Today marks 17 years since the International Labour Organisation (ILO) declared a fight against child labour.
June 12th is World Day Against Child Labour, the day is meant to raise awareness and activism to prevent child labour.
Child labour are all forms of work by children under the age laid down in ILO standards. Worst forms of child labour include slavery, debt bondage, prostitution, pornography, forced recruitment of children for use in armed conflict, use of children in drug trafficking and other illicit activities, and all other work likely to be harmful or hazardous to the health, safety or morals of girls and boys under 18 years of age.
The ILO has recently estimated that some 246 million children aged 5-17 years are engaged in child labour around the world. Of these, some 179 million are caught in the worst forms of child labour.
Africa has the greatest incidence of economically active children: 41 percent of children in the continent are at work. On average, more than 30% of African children between 10 and 14 are agricultural workers.
Rwanda
In Rwanda, there are an estimated 400,000 child workers. Of these, 120,000 are thought to be involved in the worst forms of child labour and 60,000 are child domestic workers. A recent survey by the Ministry of Public Service and Labour in Rwanda of children involved in prostitution in several large Rwandan cities found that 40% of child prostitutes had lost both of their parents, 94 per cent lived in extreme poverty and 41% had never been to school.
Tanzania
In Tanzania, some 4,600 children are estimated to be working in small-scale mining. In Tanzania, children as young as eight years old dig 30 metres underground in mines for eight hours a day, without proper lighting and ventilation – constantly in danger of injury or death from cave-ins.
Kenya
The Government of Kenya has recently reported that 1.9 million children, between the ages of 5-17, are working children. Only 3.2 per cent of these children have attained a secondary school education and 12.7 per cent have no formal schooling at all. (https://artandhistory.org)
During the peak coffee picking season in Kenya, it has been estimated that up to 30% of the
pickers are younger than 15. According to the Government of Zambia, there are some 595,000 child workers in Zambia. Of these, 58 per cent are 14 or younger and, thus, ineligible for any form of employment under the Employment of Young Persons Act.
Zimbabwe
It has been estimated that as many as 5 million children in Zimbabwe between the ages of five and 17 years are being forced to work in Zimbabwe. An IPEC survey of children working in small scale mines in Madagascar showed that more than half (58 per cent) were aged 12 or under, only a third had opportunities to learn skills and half came from families that were in a precarious economic situation with difficult living conditions.

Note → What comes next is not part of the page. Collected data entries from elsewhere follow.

DFT results

We ran r2SCAN molecular dynamics on one impact of a neutral 14.3 eV Xe atom on pristine platinum (111) surface (incident axis tilted 45° from the surface normal, two top-layer Pt atoms 1.31 and 1.61 Å off axis, slab T = 0 K) (remark: not checked against measurements; one trajectory, not a mean) and found that its KE of reflected Xe is 7.86 eV, its reflected Xe energy as a percentage of its incident energy is 54.9 %, its outgoing angle of the reflected xenon atom with respect to the surface normal is 55 ° and its total scattering angle of reflected Xe with respect to the incident beam direction is 81 °.
We ran ωB97M-V/SMD//B3LYP-D4 on the first intermediate in the aqueous cleavage of the B-O bond of B(OH)2-OSi(OH)3 (a cluster model of borosilicate glass) by HF2⁻ (3 further explicit waters, etchant at 1 mol/L, associative path; at this point: adduct) and found that its bond order (Wiberg) of the B–O linkage to the departing fragment is 0.78, its intrinsic atomic orbital partial charge on the central boron atom is 0.95 e, its q_IAO(leaving O) is -0.90 e and its B–F Wiberg index for the newly created bond is 0.71.
We ran r2SCAN meta-GGA on N_Si in beta-trisilicon tetranitride (charge -3, C1 symmetry, local vibrational mode: the only one found about its light atoms, in a phonon gap) (remark: its lab check passed, but had no case like this; further local modes may be missing; may lie within the host's longitudinal optical band) and found that its harmonic vibrational wavenumber is 776 1/cm and its harmonic wavenumber after ¹⁴N → ¹⁵N isotopic substitution at the defect N atom is 770 1/cm.
When Cu_i in α-aluminium oxide [#167] is calculated with HSE06 hybrid DFT, the distance between Cu and its nearest neighbor O in the +3 charge state is 1.91 Å, the distance between Cu and its nearest neighbor O in the +2 charge state is 1.91 Å, the distance between Cu and its nearest neighbor O in the +1 charge state is 2.02 Å and the distance between Cu and its nearest neighbor O in the -1 charge state is 2.01 Å.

We ran DFT (PBEsol) on a neutral Ga vacancy (V_Ga) in MgLaGa2Al (I-4m2) (25-atom supercell, elemental reference states) and found that its defect formation energy is 1.0 eV.
When a neutral Br vacancy in CsScCdBr6 (P312) (27-atom cell, from the pure elements) is calculated with hybrid DFT (HSE06), the defect formation energy is 3.3 eV.
When a neutral N interstitial in HfPd9Bi2 (P4/mmm) (24-atom cell, from the pure elements) is calculated with DFT (PBEsol), the defect formation energy is 1.3 eV.
When a neutral Cu-on-Ga antisite in LaCu2Ga3 (P6/mmm) (36-atom cell, from the pure elements) is calculated with hybrid DFT (HSE06) (remark: doubtful: it includes the strain energy of another functional's geometry), the defect formation energy is 0.2 eV.
When a neutral N vacancy (V_N) (next to 3 Hf and 3 In) in Sc2InHf2N5 (C2/m) (30-atom supercell, elemental reference states) is calculated with MACE-MPA-0 (machine-learned potential), the defect formation energy is 1.4 eV.
We ran rVV10 on a neutral S vacancy (V_S) (site 6 of 8) in ZrNb2MoS8 (P3m1) (36-atom supercell, elemental reference states) and found that its defect formation energy is 3.1 eV.
We ran DFT (r2SCAN) on a neutral Nb vacancy (V_Nb) in Nb2Mo3 (R-3m) (supercell of 35 atoms, under niobium-rich conditions) and found that its defect formation energy is 4.3 eV.
When a neutral N vacancy (V_N) in Mg4In2N (I41/amd) (28-atom supercell, elemental reference states) is calculated with DFT (PBEsol), the defect formation energy is 2.1 eV.
When a neutral interstitial O atom (O_i) in LiCaGaF6 (P312) (27-atom supercell, elemental reference states) is calculated with hybrid DFT (HSE06), the defect formation energy is 2.9 eV.
We ran DFT (PBEsol) on a neutral interstitial H atom (H_i) in CoPd2Ni2 (I4/mmm) (25-atom supercell, elemental reference states) and found that its defect formation energy is -0.2 eV.
When a neutral Ir vacancy (V_Ir) (site 2 of 3) in Sc6Ir5Pt (Cmmm) (36-atom supercell, elemental reference states) is calculated with PET-MAD-S 1.6 (machine-learned potential), the defect formation energy is 2.2 eV.
When a neutral Pt vacancy (V_Pt) in Sn3PtS4Se4 (P3m1) (48-atom supercell, elemental reference states) is calculated with rVV10, the defect formation energy is 4.1 eV.
When a neutral Te vacancy (V_Te) (6-fold site) in Pd2Te3 (R-3m) (supercell of 35 atoms, under palladium-rich conditions) is calculated with PET-OMAD-S (machine-learned potential), the defect formation energy is 1.4 eV.
We ran DFT (PBEsol) on a neutral Al vacancy (V_Al) (site 3 of 3) in Nb2MoAl3N6 (P3m1) (48-atom supercell, elemental reference states) and found that its defect formation energy is 5.9 eV.
We ran r2SCAN-L on a neutral Pt antisite on the Pd site (Pt_Pd) in MnPt4PdAs (P4/mmm) (28-atom supercell, elemental reference states) (remark: doubtful: it includes the strain energy of another functional's geometry) and found that its defect formation energy is 0.0 eV.
We ran hybrid DFT (HSE06) on a neutral Ag antisite on the Mg site (Ag_Mg) in Mg2Sc2Ag3Zn (P-4m2) (32-atom supercell, elemental reference states) (remark: doubtful: it includes the strain energy of another functional's geometry) and found that its defect formation energy is 0.5 eV.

Formula  Space group  Case  experimental value  Theory  Remark  Calculated band gap [eV]
HfNiTiZr  No. 139  -  -  LDA  -  0.0
Mo4NiTa5  No. 123  (110) face, 4.5 Å thin film  -  HSE06  -  0.0
MnNi4Si6  No. 121  -  -  WC  -  0.0
ordered In0.5Ga0.5As  No. 166  (11-20) face, 9.6 Å thin film  In0.5Ga0.5As (alloy, F-43m): band gap = 0.72 eV (polycrystal, 300 K, direct, n = 5e16 to 2.5e18 cm-3, photoconductivity)  HSE06  -  0.0
C4N2H12Br  P21/c  -  -  LDA  -  4.5
GeS2Se6Zr3  No. 1  -  -  rev-vdW-DF2  -  0.0
C3Mo2V2  No. 12  (001) face, 15.2 Å thin film  -  PBEsol  -  0.0
C4Hf2SiTi  No. 156  (11-20) face, 8.5 Å thin film  -  HISS  -  1.7
As4Ga4InSb  No. 8  (010) face, 4.1 Å thin film  -  LDA  -  1.4
Ti2W  No. 139  -  -  PBEsol  -  0.0
Cu2ZnZr  No. 225  (110) face, 10.8 Å thin film  -  HSE06  -  0.0
RuSn  No. 221  (110) face, 13.6 Å thin film  -  HSE06  -  0.0
Al2As3Ga3N2  No. 160  -  -  HSE06  -  0.0
NbAuAl  P63/mmc  (11-20) surface, 8.8 Å film  -  PBEsol  -  0.0
Ti5Se4  I4/m  (110) surface, 20.3 Å film  -  HSE03  -  0.0
AlN2Ta  No. 156  (11-20) face, 4.7 Å thin film  -  HSEsol  doubtful  0.6
BiCuP2Se6  No. 148  freestanding sheet, 2 layers thick  bulk BiCuP2Se6 (P-31c): band gap = 1.2 eV (powder, 295 K, diffuse reflectance)  HSE06+D3  -  2.2
MgNi2Zr  -  (010) surface slab, ~10 Å thick, indexed on the ordered crystal's axes, outermost Mg replaced by Cd  -  r2SCAN  -  0.0
Ni4Ti  No. 87  (110) face, 15.9 Å thin film  -  PBEsol  -  0.0
AsCdK  No. 129  (100) face, 11.3 Å thin film  -  LDA  doubtful: the gap is so narrow that the bands may be crossed or inverted  0.1
MgPb2S3  No. 164  (10-10) face, 13.8 Å thin film  -  HISS  -  1.8
As2Ca6Ni  No. 189  (10-10) face, 6.8 Å thin film  -  HISS  -  0.0
Al3CuRh2  No. 10  -  -  PBEsol  -  0.0
MoRhPt  I4mm  (110) surface, 7.7 Å film  -  BEEF-vdW  -  0.0
hematite (Fe2O3)  -  (11-20) face, 9.4 Å thin film  bulk Fe2O3 (hematite, R-3c): band gap = 2.2 eV (direct)  HSEsol  -  0.4
Ni3V  No. 194  (0001) face, 8.2 Å thin film  -  PBEsol  -  0.0
GeMgO6SiZn  No. 8  -  -  HSE06  -  4.9
Cr7Nb6  No. 166  (10-11) face, 8.3 Å thin film  -  HSE06  -  0.0
Au5Cu4Ga2  No. 12  (100) face, 8.5 Å thin film  -  HSE06  -  0.0
GeMoO2  No. 166  (11-20) face, 5.6 Å thin film  -  HSE06  -  0.0
CrRbSe2  No. 160  (11-20) face, 5.7 Å thin film  -  SCAN+rVV10  doubtful: the cell's symmetry or starting geometry may have kept it from a lower structure  0.3
Ni2CuAl2  P3m1  (11-20) surface, 5.9 Å film  -  HSE06  -  0.0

Within r²SCAN, a Ga_Zn^{0} center in YZnGa2 (space group P4/mmm) (supercell of 32 atoms) is found to have a density of states within about 0.4 eV of the Fermi level of 0.310 states/eV per atom. Within HISS, Zn substituting for Pt in L12 Fe3Pt (space group Pm-3m) (25% Zn) (remark: doubtful: the cells may be in different spin or electronic states, so their differences needn't come from the stated change) is found to have a density of states within about 0.4 eV of the Fermi level of 0.234 states/eV per atom, a spin polarisation near the Fermi level of -18.68 %, a net spin moment of the cell of 38.89 μB and a largest spin moment on one atom of 3.301 μB. MnNb2S6 (space group C2/m) was studied in rVV10 (remark: not the ground state), where its net moment equals 0.32 μB per atom. Within HSE06+D3, ordered Al0.625In0.375Se (space group Cm) is found to have a computed band gap of 1.99 eV. A (110)-cut slab of Ba2Zn (roughly 12 angstroms thick) was studied in r²SCAN, where its density of states within about 0.2 eV of the Fermi level equals 0.964 states/eV per atom. Sc4Ni6SiGe (space group P-3m1) was studied in HSE06 (remark: doubtful: it includes the strain energy of another functional's geometry), where its energy of formation equals -0.71 eV per atom. Within HSE06, a nanosheet of GeTe (remark: doubtful) is found to have an electron affinity of 3.39 eV. Within r²SCAN+rVV10, the (010) surface of ZrGeO4 (space group P21/c) (7.0 Å film) (remark: doubtful: it includes the strain energy of another functional's geometry) is found to have a surface energy of 1.49 J/m².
Computed values

* ordered AgBr0.5I0.5, isolated sheet, two layers, turned 180°, I over Ag: rev-vdW-DF2 (remark: doubtful) valence band maximum below the vacuum level 6.24 eV
* HfTiGe (space group P4/mbm), 1 + 1 superlattice: PET-OMat-S (machine-learned potential) atomic volume 18.0 Å3/atom
* ordered Sn0.5Ge0.5Se2 (space group P222_1), 4 + 4 superlattice: DD-PBE0 strong-absorption edge at α = 10 × 10⁴ cm⁻¹ 2.708 eV, optical reflectance for 589 nm light 23.85 %, optical constant n at 589 nm 2.909, absorption index k at 589 nm 0.000, optical constant n at 193 nm 1.783, absorption index k at 193 nm 1.692
* AlPd2 (space group I4/mcm): MACE-MPA-0 (machine-learned potential) atomic volume 15.4 Å3/atom
* wurtzite-derived N3SbZn2: r²SCAN atomic volume 13.0 Å3/atom
* AlCu2GaN2Sr2 (space group P4mm), 1 + 1 superlattice: r²SCAN density ρ 5.156 g/cm³, mean nearest-neighbor separation 2.182 Å, lattice parameter a 3.775 Å, c-axis lattice parameter 9.651 Å, mean nearest-neighbour distance of Ga 1.830 Å, mean nearest-neighbour distance of Al 1.783 Å
* AgO (space group C2/m): r2SCAN+D3(BJ) atomic volume 13.0 Å3/atom; vs experiment: AgO (C2/c): volume = 13.33 Å³/atom (diffraction)
* C3N6ScY (space group P2_1/m), 2 + 2 superlattice: r²SCAN strong-absorption edge at α = 10 × 10⁴ cm⁻¹ 3.558 eV, optical reflectance for 589 nm light 17.04 %, optical constant n at 589 nm 2.406, absorption index k at 589 nm 0.000, optical constant n at 193 nm 1.949, absorption index k at 193 nm 1.185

Computed values

formula	system	functional	remark	BE(Mo 3d5/2) relative to the Fermi edge with single-line experimental calibration [eV]	ΔE_B(Mo 3d5/2) relative to the substrate line [eV]
Mo(110), with half a layer of O in threefold hollows (2×1)	surface Mo atom (bonded to 2 O and 10 Mo, and to Cl of the adsorbate; 1.1 Å below the adsorbate-free surface's top heavy atom; one of 2 alike) beside intact adsorbed TaCl5, coverage 0.89 per nm²	PBEsol ΔSCF on r²SCAN+rVV10 geometries	its lab check passed, but had no case like this; at best metastable, as a reacted form is lower	228.26	0.37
With MACE-MPA-0 (machine-learned potential), we obtain for Mn₄OsGe (#65) a GH of 87.83 GPa, a VRH Young's modulus of 227.3 GPa, a Poisson's ratio (Hill) of 0.294, a longitudinal sound velocity vl (polycrystalline) of 5.213 km/s, a polycrystalline shear wave velocity of 2.815 km/s and an elastic Debye temperature θD of 408.0 K.
Calculations on Ti₃Pt₄ (#139) with PET-OMat-S (machine-learned potential) yield a GH of 57.01 GPa, a VRH Young's modulus of 154.1 GPa, a C11 of 201.6 GPa, a C12 of 163.6 GPa, a C13 of 143.5 GPa and a C33 of 258.1 GPa.
With GFN1-xTB (tight binding), we obtain for Ti₃VN₄ (#65) a GH of 109.5 GPa, a VRH Young's modulus of 282.8 GPa, a Poisson's ratio (Hill) of 0.292, a longitudinal sound velocity vl (polycrystalline) of 7.812 km/s, a polycrystalline shear wave velocity of 4.237 km/s and an elastic Debye temperature θD of 689.0 K.
Calculations on SrSi₄O₉ (#188) with rigid-ion Morse (force field) yield a GH of 26.90 GPa, a VRH Young's modulus of 75.10 GPa, a C11 of 185.0 GPa, a C12 of 60.59 GPa, a C13 of 83.37 GPa and a C33 of 292.6 GPa.
With MACE-MPA-0 (machine-learned potential), we obtain for CuAl3P2S2 (P-4m2) a GH of 33.74 GPa, a VRH Young's modulus of 89.19 GPa, a C11 of 147.9 GPa, a C12 of 38.62 GPa, a C13 of 68.55 GPa and a C33 of 105.5 GPa.
With PET-OMat-S (machine-learned potential), we obtain for AlFeO₃ (#167) a GH of 97.20 GPa, a VRH Young's modulus of 240.3 GPa, a C11 of 360.0 GPa, a C12 of 150.2 GPa, a C13 of 41.22 GPa and a C33 of 241.8 GPa.
Calculations on Sr2Bi2Se7 (Imma) with SevenNet-0 (machine-learned potential) yield a GH of 9.22 GPa, a VRH Young's modulus of 25.50 GPa, a Poisson's ratio (Hill) of 0.383, a longitudinal sound velocity vl (polycrystalline) of 2.984 km/s, a polycrystalline shear wave velocity of 1.298 km/s and an elastic Debye temperature θD of 138.0 K.
Calculations on SrAu₂ (#191) with PET-OMat-S (machine-learned potential) yield a GH of 14.25 GPa, a VRH Young's modulus of 38.72 GPa, a C11 of 95.54 GPa, a C12 of 72.53 GPa, a C13 of 29.77 GPa and a C33 of 37.50 GPa.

Calculated properties

TlLaSTe in R3m was studied in PBEsol (remark: without LO-TO splitting), where its highest zone-center phonon equals 193 cm-1.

First-principles data

| formula | space group | functional | mean atomic volume [Å³/atom] |
|---|---|---|---|
| Sc5Pt2 | Ibam, #72 | r2SCAN | 20 |
| Pt8Ga | I4/mmm | r2SCAN | 15 |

formula; case; functional; length of the new Si-Si bond in the product [Å]; length of the new H-Si bond in the product [Å]
H–Si(110) (every top-layer Si singly H-terminated); reaction Si2H6 → SiH2(SiH3)* + H* (opening one of the surface's Si-Si bonds), supercell area of 1.25 nm²; r²SCAN+rVV10; 2.36; 1.49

HSE06 run on 4H-CSi, Cl replacing C adjacent to interstitial H (Cl_C–H_i), 4H polytype, charge -1, spin 1/2, on the hexagonal site of C, about C1 symmetry, nucleus: C with 4 Si at 1.84 to 1.89 Å, 1.84 Å from the atom with the most spin finished: A(¹³C) principal value (smallest in magnitude) = 19.1 MHz, intermediate-magnitude principal value of the ¹³C hyperfine tensor = 19.3 MHz, ¹³C hyperfine tensor eigenvalue with the largest absolute value = 27.4 MHz, core-polarization correction to the ¹³C Fermi-contact hyperfine coupling = -1.38 MHz
HSE06 run on alpha-Al2O3, interstitial C (C_i), charge +3, spin 1/2, about C1 symmetry, nucleus: C with 3 O at 1.36 to 1.38 Å and 1 Al at 2.24 Å, part of the defect and with the most spin (remark: a lower, rearranged state exists) finished: A(¹³C) principal value (smallest in magnitude) = 523 MHz, intermediate-magnitude principal value of the ¹³C hyperfine tensor = 524 MHz, ¹³C hyperfine tensor eigenvalue with the largest absolute value = 743 MHz, core-polarization correction to the ¹³C Fermi-contact hyperfine coupling = -72.3 MHz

Computed values

r2SCAN with spin–orbit coupling gives Cu3TaTe4 (P-43m) (remark: The undoped crystal's own electrons and holes change the coefficient by 10 μV/K or more up to 10¹⁸ per cm³ at 900 K, and the second set's often at heavier doping and lower temperature too. Those values hang on the gap, and on giving electrons and holes the same relaxation time. r2SCAN usually makes a gap too narrow. HSE06 gives these bands a gap of 1.58 eV) a Seebeck coefficient at zero doping and 600 K with 1/τ(E) ∝ DOS(E) of 867 uV/K and a Seebeck coefficient at zero doping and 900 K with 1/τ(E) ∝ DOS(E) of 561 uV/K.
HSE06 with spin–orbit coupling gives electrons in La2AgCuO2S2 (P-4m2) an absolute Seebeck coefficient S(T = 900 K) at doping level N = 1e+18 cm⁻³ of -520 uV/K, an absolute Seebeck coefficient S(T = 900 K) at doping level N = 1e+19 cm⁻³ of -324 uV/K and an absolute Seebeck coefficient S(T = 900 K) at doping level N = 1e+20 cm⁻³ of -147 uV/K.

DFT results

NiZrP2 (space group P4/nmm); r²SCAN; bulk modulus: 162 GPa
orthorhombic CdMgZn2Te4 (space group Pmm2, No. 25); PBE+D3(BJ); volume: 31.5 Å³ per atom
NbMoN2 (space group R-3m); PET-OMat-S (machine-learned potential); elastic constant C11: 334.9 GPa; elastic constant C12: 296.2 GPa; elastic constant C13: 273.4 GPa; elastic constant C33: 316.7 GPa; elastic constant C44: 147.7 GPa
pyrite-type zinc diselenide (space group Pa-3, No. 205), -2% uniaxial strain along [110]; PBEsol; volume: 20.1 Å³ per atom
Calculated properties

optB86b-vdW gives Fe3Si (space group Fm-3m) an E_form of -0.33 eV/atom. As measured, Fe3Si (Fm-3m) has a formation enthalpy of -93.8 kJ/mol (298 K). r²SCAN+SOC gives ScAuSn5 (space group P4/mmm) (on the lattice of ScAuIn5) (remark: doubtful) a N(E) within ~0.2 eV of EF of 0.642 states/eV per atom. MS2 predicts that Sc5Ag4In (space group P4/mmm) has a N(E) within ~0.2 eV of EF of 0.725 states/eV per atom. MACE-MPA-0 (machine-learned potential) gives Mg2TiS4 (space group P-3m1) a bulk modulus B0 of 47 GPa.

Some 120,000 children under the age of 18 are thought to have been coerced into taking up arms as child soldiers, or military porters, messengers, cooks or sex slaves in Africa. Between 10,000 and 15,000 children from Mali are working on plantations in Côte d’Ivoire. Many of them are victims of child trafficking.
It is estimated that 50,000 children are working as domestics in Morocco.
In West Africa, an estimated 35,000 children are in commercial sexual exploitation.
ILO Action
The ILO International Programme on the Elimination of Child Labour (IPEC) is the world’s largest technical cooperation programme on child labour. Since its inception in 1992, IPEC programmes in more than 75 countries have had considerable impact in both removing hundreds of thousands of children from the workplace, raising general awareness of this problem and building the capacity of institutions with responsibility for child labour. In sub-Saharan Africa, 10 national programmes were launched or expanded in 2000-2001 including Ghana, Nigeria, Uganda, Zambia, Mali, Niger, Burkina Faso, Senegal, Togo and Benin. The objective of these programmes is the elimination of the worst forms of child labour, mainly in agriculture and the informal sector.
ILO Conventions
The ILO ‘s Minimum Age Convention, 1973 (No. 138) has been ratified by 116 countries. Its aim is the effective abolition of child labour in those children under the age of completion of compulsory schooling or, in any case, under the age of 15 years.
The ILO’s Worst Forms of Child Labour Convention, 1999 (No. 182), ratified by 117 countries,
focuses on the abolition of the worst forms of child labour for children under 18 years of age.
Other relevant International Standards
Other relevant international standards include: The UN Convention on the Rights of the Child (CRC), outlining the economic, civil, cultural and social rights of children. Ratified by all UN member States except two, the CRC is monitored by the Committee on the Rights of the Child; and, the Optional Protocols to the CRC (2000) extending CRC obligations relating to the sale of children, child prostitution, child pornography and to the involvement of children in armed conflict.